Re: Possible mem cgroup bug in kernels between 4.18.0 and 5.3-rc1.
From: Michal Hocko
Date: Mon Aug 05 2019 - 10:26:27 EST
On Mon 05-08-19 23:00:12, Tetsuo Handa wrote:
> On 2019/08/05 20:44, Michal Hocko wrote:
> >> Allowing forced charge due to being unable to invoke memcg OOM killer
> >> will lead to global OOM situation, and just returning -ENOMEM will not
> >> solve memcg OOM situation.
> >
> > Returning -ENOMEM would effectivelly lead to triggering the oom killer
> > from the page fault bail out path. So effectively get us back to before
> > 29ef680ae7c21110. But it is true that this is riskier from the
> > observability POV when a) the OOM path wouldn't point to the culprit and
> > b) it would leak ENOMEM from g-u-p path.
> >
>
> Excuse me? But according to my experiment, below code showed flood of
> "Returning -ENOMEM" message instead of invoking the OOM killer.
> I didn't find it gets us back to before 29ef680ae7c21110...
You would need to declare OOM_ASYNC to return ENOMEM properly from the
charge (which is effectivelly a revert of 29ef680ae7c21110 for NOFS
allocations).

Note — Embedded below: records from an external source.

Estimates, from a fitted model

Columns: ML-estimated thermal conductivity [W/(m K)]; ML-estimated bulk modulus [GPa]; ML-estimated linear thermal expansion coefficient [10⁻⁶/K]; ML-estimated Debye temperature [K]; ML-estimated melting point [K]
P3Os 24 190 5.3 497 1858
Rb2ZnSiSe4 0.74 20 28.8 169 1044
NaTl2I3 0.28 16 35.0 109 636
RbLiSe 1.6 24 30.4 225 1109
Sr2InFeO6 2.8 140 10.3 429 1741
Pb0.86Sn0.14S (Pnma, no. 62) 0.66 42 19.6 195 1106
RbCs5Se3 0.57 14 34.6 115 906
KFeBi 2.3 26 26.7 164 967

Compound	Space group	Functional	Colour CIELAB (L*)
Bi₉Pb₂Ca	P4/mmm	ML-r2SCAN+rVV10	90
IrBa₂N₂	P4/mmm	ML-r2SCAN	59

{"formula": "CuGa2 on AlN(000-1)", "xc": "ML-r2SCAN with HSE06 band edges", "remark": "this method failed a lab check", "n-SBH [eV]": 2.31}
{"formula": "Nb3Au2 contact on AlN (000-1)", "xc": "ML-DFT (r2SCAN)", "specific interface energy γi [J/m2]": 2.13}
{"formula": "MgNb2O6 (100) (Pbcn)/Mg2Ge (111) (Fm-3m) heterojunction", "xc": "ML-r2SCAN+rVV10 with HSE06 band edges", "barrier height for holes going from MgNb2O6 to Mg2Ge [eV]": -4.68}
{"formula": "monoclinic Ba2SnS4", "sg": "P21/m", "xc": "ML-hybrid DFT (HSE06)", "predicted Eg [eV]": 3.13}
## cubic ZnSe (110) covered by monoclinic Lu<sub>2</sub>SiO<sub>5</sub> (10-1)
ML-r2SCAN+rVV10 with HSE06 band edges results
valence offset (film less substrate): -2.45 eV

## arsenic (As) (Fd-3m), Hf substitutional
an ML model of the study of a defect (r2SCAN, against HSE06's band edges) results
remark: further charges may be stable
defect's formation energy in mid-gap, under the growth that favours it: 3.06 eV

## Sr(OH)I (Pnma)
ML-r2SCAN and r2SCAN+rVV10 results
static dielectric constant: 7.7

## solid solution of barium in aluminum at a temperature of 500 K
ML-r2SCAN meta-GGA results
free energy of segregation to grain boundaries: -2.25 eV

β-AlGaO3–β-AlInxGa1−xO3 (x = 0.25) heterointerface, (−201) orientation, at the in-plane lattice constant of β-Ga2O3 by an ML model of a dielectric-dependent hybrid + SOC (remark: this method failed a lab check) => barrier height for electrons going from β-AlGaO3 to β-AlIn0.25Ga0.75O3 -0.18 eV
Sc2AlGa3Si2 in P4/mmm by ML-r2SCAN meta-GGA => modulus of rigidity 40.1 GPa
LiAsO3 in C2/c, (201) surface, from the bulk band edges by ML-HSE06 hybrid DFT => valence band maximum below the vacuum level 9.36 eV
Fe9Sn in P-1, (01-1) surface by ML-r2SCAN meta-GGA => work function φ 4.38 eV
TiLaZn2O6 in Pc, #7 by ML-r2SCAN meta-GGA => heat of formation -2.55 eV atom⁻¹
TiCa4O5 in R-3m, #166 by ML-r2SCAN+U => estimated energy band gap 1.18 eV
B2 TmTl(110) contact on cubic KHgF3(100) by ML-r2SCAN+rVV10 with HSE06 band edges (remark: this method failed a lab check; 4f levels left out) => Schottky barrier Φ_n -0.20 eV
Li2U4W4O25 in C2/c, Li on U's site, in the growth that favours it most by ML-r2SCAN with HSE06 band edges (remark: further charges may be stable) => defect formation enthalpy with the Fermi energy at midgap 5.10 eV
Tl4H4BrKN2O3 (111) in P2_1/c, #14, from the bulk band edges by ML-HSE06 hybrid DFT => valence band maximum below the vacuum level 5.17 eV
Bi in R-3m, dilute Ag solute by ML-r2SCAN+rVV10 => ΔH_sol (elemental solute reference) 1.09 eV
Ge–InP heterointerface, (001) orientation, at the in-plane lattice constant of GaP by ML-HSE06 + SOC (remark: this method failed a lab check) => barrier height for electrons going from Ge to InP -0.21 eV
GaCuBO4 (011) in I2_12_12_1, #24 by ML-r2SCAN meta-GGA => surface energy σ 1.14 J/m2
Output of a DFT surrogate for real and hypothetical materials.

[ML-r2SCAN meta-GGA] aluminum zinc nitride Al5ZnN4 (C2/m): bulk modulus = 154 GPa
[ML-r2SCAN meta-GGA] TaMoN/InAlP2 (110): interface energy = 0.5 J/m²
[ML-r2SCAN+rVV10] Nb (110)/Li2SiO3 (100) interface (remark: this method failed a lab check): work of separation = 0.7 J/m²
[ML-r2SCAN meta-GGA] PbP (I4mm): estimated band gap = 0.0 eV
[an ML model of a dielectric-dependent hybrid + SOC] KSb0.5Nb0.5O3–YLuO3 heterointerface, coherently strained to (001)-oriented SrTiO3 (remark: this method failed a lab check): electron barrier from the first layer into the second = 2.4 eV
[ML-r2SCAN+rVV10] SrMgSc3In3S11 (C2/c): formation energy = -1.6 eV per atom
[ML-r2SCAN+rVV10] NaCrY3S2Se3 (R3m): shear modulus = 33 GPa
[ML-r2SCAN meta-GGA] Ni20Zn2CuB6 (Fm-3m): formation energy = -0.2 eV per atom
[ML-r2SCAN+rVV10 with HSE06 band edges] Pb (111)/LaScO3 (001) interface: electron barrier = 2.5 eV
[ML-HSE06 hybrid DFT] silver beryllium palladium sulfide Ag2Be2PdS4 (Fmmm): estimated band gap = 1.3 eV
[ML-r2SCAN+D3] non-crystalline Si0.04As0.37Te0.54S0.05 (remark: a learned potential made the glass): estimated gap without tail states = 1.1 eV
[ML-RPBE] intermetallic La3Ga5(221) slab (Cmmm): adsorption energy of H by RPBE = -0.5 eV
[ML-r2SCAN with HSE06 band edges] TiNi/InP (110) (remark: this method failed a lab check): electron barrier = 0.2 eV
[ML-r2SCAN meta-GGA] Pt/CdTe (001): interface energy = 0.4 J/m²
[ML-r2SCAN meta-GGA] cadmium manganese selenide CdMn4Se5 (I-4m2): electronic permittivity = 5.9
[ML-r2SCAN meta-GGA] intermetallic Zr5Co4Ru(001) slab (P4/mmm): surface energy = 2.2 J/m²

Properties predicted by machine learning for materials that may not exist (not calculations).

ML-r2SCAN+rVV10 run on triclinic Cl₄F₃Si₄ (P1̄) finished: E_CB2 − E_CB1 = 0.47 eV
ML-r2SCAN + SOC run on cubic Ag₅Br₁₂Cl₁₈Ir₃Rb₁₀Y₂ (Fm3̄m) finished: conduction-electron spin splitting = 0.0 meV
ML-r²SCAN run on C12H19BiCl2B2 (P-1) finished: r2SCAN band gap without spin-orbit coupling = 3.68 eV
ML-r²SCAN run on tetragonal Co₅Sb₅V₄ (I4̄), calculated at 300 K finished: 50% quantile of the κL-weighted phonon frequency distribution = 58.4 cm⁻¹
ML-r²SCAN run on orthorhombic HPt₁₀Sr (Pmmm) finished: lowest bulk plasmon energy = 18.2 eV
ML-r2SCAN+U+rVV10 run on CsPb2MoCl8 (P21) finished: energy separation to the next valence band of the same spin = 0.046 eV
ML-r²SCAN run on orthorhombic Gd₂O₇Si₂ (Cmc2₁) finished: highest polar longitudinal optical phonon frequency = 1109 cm⁻¹
ML-r²SCAN run on tetragonal CsNaO (I4/mmm) finished: ΔE(VB1–VB2) = 0.002 eV
ML-r²SCAN run on Gd6Ga2N (Fm-3m) finished: theoretical density = 8.32 g/cm^3
ML-r²SCAN run on rhombohedral GeIr₈Sr₃ (R3m) finished: DOS(EF) = 0.80 per eV per atom
ML-r2SCAN shifted to the HSE06 gap run on Sr3Zr2PuN6 (P1) finished: estimated E_onset − Eg = 0.095 eV
ML-r2SCAN shifted to the HSE06 gap run on hexagonal FSY finished: n⊥c (λ = 589 nm) = 2.15
ML-r2SCAN+U run on rhombohedral F₁₂Mo₃NaRb₂ (R3̄m) finished: DOS effective mass md* of the conduction band = 0.87 m_e
ML-r2SCAN + SOC run on monoclinic AgGa₅S₈ (C2) finished: r2SCAN Eg w/ SOC = 1.50 eV
ML-r²SCAN run on La4MgGa (C2/m) finished: figure of merit ρ0λ = 20.3 ×10⁻¹⁶ Ω m²
ML-r2SCAN+rVV10 run on triclinic FrTe₃YZn (P1̄), calculated at 300 K finished: four-phonon percentage of the total scattering rate of heat-carrying phonons = 11.4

Output of a DFT surrogate for known or invented materials (not calculations)

With ML-r2SCAN+rVV10 with HSE06 band edges, we obtain for a film of hexagonal PbI2(0001) [4H polytype] on cubic GaAs(111)A, fit 2 a valence offset (film less substrate) of -2.24 eV.

Calculations on amorphous germanium-antimony-tellurium (11 at.% Ge, 55 at.% Sb and 34 at.% Te) with ML-r2SCAN+rVV10 (remark: a learned potential made the glass) yield a density of 5.96 g/cm³.

With ML-r2SCAN and r2SCAN+rVV10, we obtain for PtGeSe3 (C2/m) an electronic permittivity of 8.8.

With ML-r2SCAN with HSE06's shift, we obtain for a-B12.5Hf11.1Si6.9Ta4.2O65.3 (remark: a learned potential made the glass; this method failed a lab check) a predicted Tauc gap of 5.40 eV.

With ML-r2SCAN, we obtain for a (0 0 1) slab of NiGe3TeS8 (Fmmm) a surface energy of 0.07 J/m2.

Calculations on P21/m ZrS3(001) on R-3c Fe2O3(01-12), fit 2 with ML-r2SCAN+rVV10 with HSE06 band edges yield a valence offset (film less substrate) of -0.10 eV.

Calculations on a film of mullite-type Bi2Al4O9(010) on monoclinic In6S7(100) with ML-r2SCAN+rVV10 with HSE06 band edges yield a valence offset (film less substrate) of -2.33 eV.

Calculations on NaTa0.5Sb0.5O3/PbTi0.25Ge0.75O3 on SrTiO3(001) with an ML model of a dielectric-dependent hybrid with spin–orbit coupling (remark: this method failed a lab check) yield an electron barrier from the first layer into the second of -1.10 eV.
Output of a DFT surrogate for known or invented materials

We ran ML-r²SCAN on Ag8 Ca4 F32 Si3 Sn1 (P4/mmm, no. 123) and found that its Θ$_D$ is 251 K. We ran ML-r²SCAN on Y3LaSi2C (Immm) and found that its Θ$_D$ is 372 K. We ran ML-r²SCAN on Ag2 Fe1 Ta8 (P2/c, no. 13) and found that its Θ$_D$ is 257 K. We ran ML-r²SCAN+U on Ga3 O6 Ti1 (P1, no. 1) and found that its Θ$_D$ is 568 K. We ran ML-r²SCAN on RaGe(BO3)2 (R-3) and found that its Θ$_D$ is 446 K. When As1 Cu2 Fe2 Ga1 Pd2 (P$\bar{4}$m2, no. 115) is calculated with ML-r²SCAN, the Θ$_D$ is 264 K. We ran ML-r²SCAN on C5 Er1 Ta2 Zr2 (R3m, no. 160) and found that its Θ$_D$ is 594 K. When Ni2 Pt1 Si6 Sr1 Y7 (P4/mmm, no. 123) is calculated with ML-r²SCAN, the Θ$_D$ is 357 K. We ran ML-r²SCAN on Au3 Ba1 La1 (Cmcm, no. 63) and found that its Θ$_D$ is 147 K. When Fe4 Y3 (I4/mmm, no. 139) is calculated with ML-r²SCAN, the Θ$_D$ is 286 K. We ran ML-r²SCAN+U on vanadium fluorophosphate (V(PO$_4$)F) (P2$_1$, no. 4) and found that its Θ$_D$ is 561 K. When C2 Ca1 Ni1 O6 (R$\bar{3}$, no. 148) is calculated with ML-r²SCAN+U, the Θ$_D$ is 565 K.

Neural-network predictions (not first-principles results):

According to ML-DFT-r2SCAN, a crystalline PtC electrode on ZrO₂, interfacial oxygen 4.5 nm⁻² (remark: a learned potential made the glass) has a work of separation with slabs frozen at the interface geometry of 3.0 J m-2.
According to ML-DFT-r2SCAN, largely disordered Cr3Ti on amorphous ZrO2 (remark: a learned potential made the glass) has a work of separation with slabs frozen at the interface geometry of 4.3 J m-2.
According to ML-DFT-r2SCAN, a Cr₃Ta electrode on Al₂O₃ (remark: a learned potential made the glass) has a work of separation with slabs frozen at the interface geometry of 2.7 J m-2.
According to ML-DFT-r2SCAN, an AlSi electrode on ZrO₂, interfacial oxygen 7 nm⁻² (remark: a learned potential made the glass) has a work of separation with slabs frozen at the interface geometry of 3.4 J m-2.
At the ML-DFT-r2SCAN level, a crystalline Ta₃HfN₄ electrode on Al₂O₃ (remark: a learned potential made the glass) shows a work of separation with slabs frozen at the interface geometry of 1.0 J m-2.
According to ML-DFT-r2SCAN, a Co₃Re electrode on ZrO₂, interfacial oxygen 2 nm⁻² (remark: a learned potential made the glass) has a work of separation with slabs frozen at the interface geometry of 2.6 J m-2.
At the ML-DFT-r2SCAN level, a NiRh electrode on Al₂O₃, interfacial oxygen 7 nm⁻² (remark: a learned potential made the glass) shows a work of separation with slabs frozen at the interface geometry of 1.7 J m-2.
At the ML-DFT-r2SCAN level, a crystalline Zr₃WN₄ electrode on HfSiO₄ (remark: a learned potential made the glass) shows a work of separation with slabs frozen at the interface geometry of 0.9 J m-2.
According to ML-DFT-r2SCAN, crystalline CoAuC2 on amorphous ZrO2 with 4.5 O/nm² between them (remark: a learned potential made the glass) has a work of separation with slabs frozen at the interface geometry of 2.8 J m-2.
According to ML-DFT-r2SCAN, crystalline Mo3Zr on amorphous ZrO2 (remark: a learned potential made the glass) has a work of separation with slabs frozen at the interface geometry of 3.4 J m-2.
According to ML-DFT-r2SCAN, a Co₃Sc electrode on HfO₂ (remark: a learned potential made the glass) has a work of separation with slabs frozen at the interface geometry of 3.4 J m-2.
According to ML-DFT-r2SCAN, a crystalline MgW electrode on ZrO₂, interfacial oxygen 7 nm⁻² (remark: a learned potential made the glass) has a work of separation with slabs frozen at the interface geometry of 3.4 J m-2.
According to ML-DFT-r2SCAN, a TaNb electrode on Al₂O₃ (remark: a learned potential made the glass) has a work of separation with slabs frozen at the interface geometry of 3.0 J m-2.
At the ML-DFT-r2SCAN level, a MgSn electrode on ZrO₂ (remark: a learned potential made the glass) shows a work of separation with slabs frozen at the interface geometry of 1.8 J m-2.
At the ML-DFT-r2SCAN level, crystalline CdRh on amorphous ZrO2 (remark: a learned potential made the glass) shows a work of separation with slabs frozen at the interface geometry of 1.1 J m-2.
At the ML-DFT-r2SCAN level, an OsMo electrode on Al₂O₃ (remark: a learned potential made the glass) shows a work of separation with slabs frozen at the interface geometry of 2.3 J m-2.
Estimates, from a fitted model

Columns: ML-estimated band gap energy [eV]; ML-estimated static dielectric constant
Bi2TeSe1.88S0.12 = 0.27, 110
FeSF = 1.8, 11
GeTe3As = 0.64, 59
Al0.4Ga0.6As = 1.9, 12
VCuNaO4 = 2.0, 10
CaCuSO = 1.6, 14
Tl3NbSe4 = 1.7, 20
La1.33Bi0.67S3 = 1.4, 39
Na0.1Ti0.9O2 = 3.2, 33
Cd0.86Hg0.14Se = 1.2, 11
Rb2Ga5P3Pt3Se7 = 1.5, 12
Cs3.92Rb0.08BiSb3Se7 = 1.0, 20
Ag0.25Rb0.75CuGa2Se4 = 1.7, 10
Li2GeWO6 = 4.0, 18
Hf0.92Ba0.08Se2 = 1.1, 29
Rb2Si2Se5 (Cmcm) = 2.8, 7.2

{"formula": "P4/nmm LaCuOSe(102) with a F-43m BeSe(110) overlayer", "xc": "ML-r2SCAN+rVV10 with HSE06 band edges", "hole barrier from the film into the substrate [eV]": -1.0}
{"formula": "I-42d CuInSe2(101) with a P213 FeSi(100) overlayer", "xc": "ML-r2SCAN+rVV10 with HSE06 band edges", "hole barrier from the film into the substrate [eV]": 0.0}
{"formula": "Fd-3m Si(110) with a R-3m Bi2Te2Se(0001) overlayer, lattice match 3", "xc": "ML-r2SCAN+rVV10 with HSE06 band edges", "hole barrier from the film into the substrate [eV]": -0.2}
{"formula": "Fm-3m MgO(100) with a P-4m2 AlGaAs2(112) [zincblende (110)] overlayer", "xc": "ML-r2SCAN+rVV10 with HSE06 band edges", "hole barrier from the film into the substrate [eV]": 2.3}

CdBeGe2P4 [I-4]; ML-DFT (r2SCAN); ion-clamped dielectric constant 10.4
triclinic NiB₁₂S₁₁O₅₄ [P1, #1]; ML-DFT (r2SCAN); ion-clamped dielectric constant 3.07
monoclinic TaAlInCoS₇ [C2/c, #15]; ML-DFT (r2SCAN); ε∞ (r2SCAN) 9.9
orthorhombic Ba₃GeAs₂P₂S [P2₁2₁2₁, #19]; ML-DFT (r2SCAN); ε∞ (r2SCAN) 7.98
trigonal Sr₂(BO₃)Br [P-3m1, #164]; ML-hybrid DFT (HSE06); ion-clamped dielectric constant 2.79
orthorhombic Hf₂PoO₆ [Pnma, #62]; ML-r2SCANh; ion-clamped dielectric constant 5.10
monoclinic FrCrGeS₄ [P2₁, #4]; ML-DFT (r2SCAN); ε∞ (r2SCAN) 5.03
orthorhombic Lu₂Ta₃SbO₁₂ [Cccm, #66]; ML-DFT (r2SCAN); ion-clamped dielectric constant 5.04
triclinic C₂₈H₃₄ [P-1, #2]; ML-DFT (r2SCAN); ion-clamped dielectric constant 2.83
monoclinic NaUBr₄ [C2/m, #12]; ML-r2SCAN and r2SCAN+rVV10; ion-clamped dielectric constant 3.58
orthorhombic Cs₄La₃Mo₆ClO₂₈ [Amm2, #38]; ML-DFT (r2SCAN); ion-clamped dielectric constant 2.99
cubic Y₄Zr₃N₈ [P4₁32, #213]; ML-DFT (r2SCAN); ε∞ (r2SCAN) 8.6
monoclinic Y₂Th₄SnSe₁₂ [C2/m, #12]; ML-DFT (r2SCAN); ε∞ (r2SCAN) 6.89
triclinic La₂Cd₂InPS₅ [P-1, #2]; ML-hybrid DFT (HSE06); ion-clamped dielectric constant 6.95
orthorhombic LiH₂PO₄ [Pna2₁, #33]; ML-hybrid DFT (HSE06); ion-clamped dielectric constant 2.22
monoclinic HoBO₃ [P2₁, #4]; ML-DFT (r2SCAN); ion-clamped dielectric constant 3.39
tetragonal ZnTiO₃ [P4/mnc, #128]; ML-DFT (r2SCAN); ε∞ (r2SCAN) 5.31
triclinic Tc₃Se₄F [P-1, #2]; ML-hybrid DFT (HSE06); ion-clamped dielectric constant 10.5
triclinic W₃TeO₁₂ [P1, #1]; ML-r2SCAN and HSE06; ion-clamped dielectric constant 4.99
tetragonal AsGa₄SbS₈ [P-42m, #111]; ML-r2SCAN and r2SCAN+rVV10; ion-clamped dielectric constant 6.63
Sc2(HfO3)3 [P63/m]; ML-DFT (r2SCAN); ε∞ (r2SCAN) 3.86
Ni3(BO3)2 [Pnnm]; ML-HSE06, on the structure from r2SCAN+U; HSE06 electronic dielectric constant 3.56
tetragonal NbAsO₄ [I4₁/amd, #141]; ML-hybrid DFT (HSE06); ion-clamped dielectric constant 5.18
monoclinic Cs₂Sb₄S₇ [P2₁/c, #14]; ML-DFT (r2SCAN); ε∞ (r2SCAN) 6.64
tetragonal Sr₄Al₆CrO₁₆ [I-4, #82]; ML-DFT (r2SCAN); ion-clamped dielectric constant 2.69
LuCoO3 [Pnma]; ML-DFT (r2SCAN); ion-clamped dielectric constant 7.27
cubic AgB₅Se₈ [F-43m, #216]; ML-DFT (r2SCAN); ε∞ (r2SCAN) 8.4
PrSiBO5 [P31]; ML-DFT (r2SCAN); ion-clamped dielectric constant 3.29
Rb2PdICl3 [C2]; ML-hybrid DFT (HSE06); ion-clamped dielectric constant 2.98
trigonal Ra₂H₃Br [P-3m1, #164]; ML-hybrid DFT (HSE06); ion-clamped dielectric constant 3.68
trigonal CaBr₂·6H₂O [P321, #150]; ML-r2SCAN and r2SCAN+rVV10; ion-clamped dielectric constant 2.57
Be13C5N2 [Ia-3d]; ML-DFT (r2SCAN); ε∞ (r2SCAN) 6.44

| formula | method | remark | electron barrier from the first layer into the second [eV] |
|---|---|---|---|
| In0.1875Al0.8125As0.625Sb0.375/In0.1875Al0.8125As0.9375Sb0.0625 on Si0.8125Ge0.1875(001) | ML-HSE06+SOC | this method failed a lab check | 0.04 |
| In0.4375Al0.5625As0.25P0.75/Al0.5Ga0.5As on GaAs(001) | ML-HSE06+SOC | this method failed a lab check | 0.23 |
| InSb0.0625As0.9375/In0.25Ga0.75As0.4375Sb0.5625 interface grown on GaAs(001) | ML-HSE06+SOC | this method failed a lab check | 0.63 |
| Al0.4375Ga0.5625N/Mg0.3125Hg0.125Zn0.5625O on GaN(0001) | ML-HSE06+SOC | this method failed a lab check | -1.00 |
| Ga0.875In0.125As/GaP0.875As0.125 interface grown on GaAs(001) | ML-HSE06+SOC | this method failed a lab check | 0.23 |
| Si/In0.375Ga0.625P on Si0.78125Ge0.21875(001) | ML-HSE06+SOC | this method failed a lab check | 0.56 |
| In0.375Ga0.625As0.875Sb0.125/In0.5Al0.5As0.4375P0.5625 interface grown on InP(001) | ML-HSE06+SOC | this method failed a lab check | 0.71 |
| Cd0.5Mg0.5Te0.0625Se0.9375/Mg0.6875Cd0.3125S interface grown on Ge(110) | ML-HSE06+SOC | this method failed a lab check | 0.30 |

Estimates, from a fitted model

Columns: ML-estimated band-gap energy [electronvolts]; ML-estimated thermal conductivity [W/(cm K)]; ML-estimated Debye temperature [K]; ML-estimated coefficient of thermal expansion [10⁻⁶/K]
In2Se2Te: 1.6 0.0112 156 8.3
BaCu2Te0.34Sn0.66Se4: 1.3 0.0060 208 13.3
Al0.128B0.512In0.13Ga0.23N: 4.1 0.075 731 4.5
NaCaP: 1.9 0.0347 409 20.4
PrLiOTe: 2.8 0.0252 259 15.9
Cu2GeSe2.97S0.03: 0.9 0.0153 253 9.6
Nd0.1La1.9O3: 5.4 0.0244 355 12.0
Na3Eu10Ta3O24: 3.3 0.0262 376 9.9
Cu3ZnGeTe4Se: 0.68 0.0203 233 10.0
Tl2SiTeSe2: 1.4 0.00341 125 19.4
BaErTe3: 1.1 0.0084 170 13.5
MnGa2O6: 1.6 0.067 522 8.6
ZnBe2As2: 1.2 0.072 393 12.5
Pb0.99SeZr0.01: 0.23 0.0167 164 19.5
Mg0.85Ti2Ni0.15O5: 2.8 0.0420 659 9.0
Ca0.9Ni0.1F2: 7.5 0.0427 513 18.0
Sc1.95Al0.05O3 (Ia-3): 6.1 0.132 694 8.6
Cd4Sb2S3: 1.1 0.0124 183 8.2
Yb0.75Cr0.25SbSe3: 0.52 0.0065 183 13.6
Sr3B2N4: 3.5 0.0328 349 11.9
Fe2O2.97F0.03: 2.2 0.101 583 9.9
Ce2N2S: 1.8 0.057 362 10.3
In0.093Hf0.837Se2: 1.0 0.0290 192 11.3
Sb2Se2.9S0.1: 1.2 0.0083 174 19.5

Something like the following
diff --git a/mm/memcontrol.c b/mm/memcontrol.c
index ba9138a4a1de..cc34ff0932ce 100644
--- a/mm/memcontrol.c
+++ b/mm/memcontrol.c
@@ -1797,7 +1797,7 @@ static enum oom_status mem_cgroup_oom(struct mem_cgroup *memcg, gfp_t mask, int
* Please note that mem_cgroup_out_of_memory might fail to find a
* victim and then we have to bail out from the charge path.
*/
- if (memcg->oom_kill_disable) {
+ if (memcg->oom_kill_disable || !(mask & __GFP_FS)) {
if (!current->in_user_fault)
return OOM_SKIPPED;
css_get(&memcg->css);
I am quite surprised that your patch didn't trigger the global OOM
though. It might mean that ENOMEM doesn't propagate all the way down to
the #PF handler for this path for some reason.
Anyway what I meant to say is that returning ENOMEM has the
observable issues as well.
--
Michal Hocko
SUSE Labs